Anton in his filing on Kelly’s behalf scoffed at the government’s accusations, basically saying that the alleged victims asked for it.
According to the News, Anton said they “‘fought’ and ‘pined’ to be with the Grammy winner during luxury ‘fan experiences’ that often included free hotel rooms and airfare.”
In addition, per Reuters:
Anton said in Wednesday’s filing that the charge was “an absurdity,” and that the women with whom Kelly had sex were “dying to be with him.”
...Prosecutors have said Kelly set strict rules for his sexual partners, requiring them to get his permission to eat or go to the bathroom.
Anton said these rules were intended for their protection, to ensure “the safest, most enjoyable fan experience.”

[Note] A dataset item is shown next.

compound	symmetry	theory	cell volume per atom [Å^3/atom]
tetragonal CaPt₃Si	#107	mBEEF	17.4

Simulation summary

r2SCAN+rVV10 gives the etch step (*Si)2(*SiH)SiCl + H2O(g) → (*Si)2SiCl(OH) + *SiH2 (H2O breaking the Si-Si dimer bond) on Si(100)-2×1 with the dangling bond of every dimer atom saturated by one H (simulation box with 1.18 nm² in-plane area) a Si-O distance at the transition state (a bond that the reaction forms) of 1.85 Å, a Si-H distance at the transition state (a bond that the reaction forms) of 2.09 Å, a scissile O–H bond length in the transition structure of 1.04 Å, a TS bond distance of the Si–Si bond cleaved in the reaction of 3.12 Å and a lower limit of the transition-state imaginary vibrational frequency of 305 1/cm.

Kelly’s lawyers made the filing in the hope that the judge will grant Kelly bail Friday—even though it wouldn’t free him as a court in Chicago has denied bail in the charges he faces there.
Legal experts called the Kelly legal team’s take “unusual,” Reuters reports.
“Whether he intended to or not, he’s now given the prosecution a preview of what his defense may be,” lawyer Gloria Allred, who represents three of the alleged New York victims, told Reuters. “If that’s all he’s got, I think he’s going to have major challenges in this case.”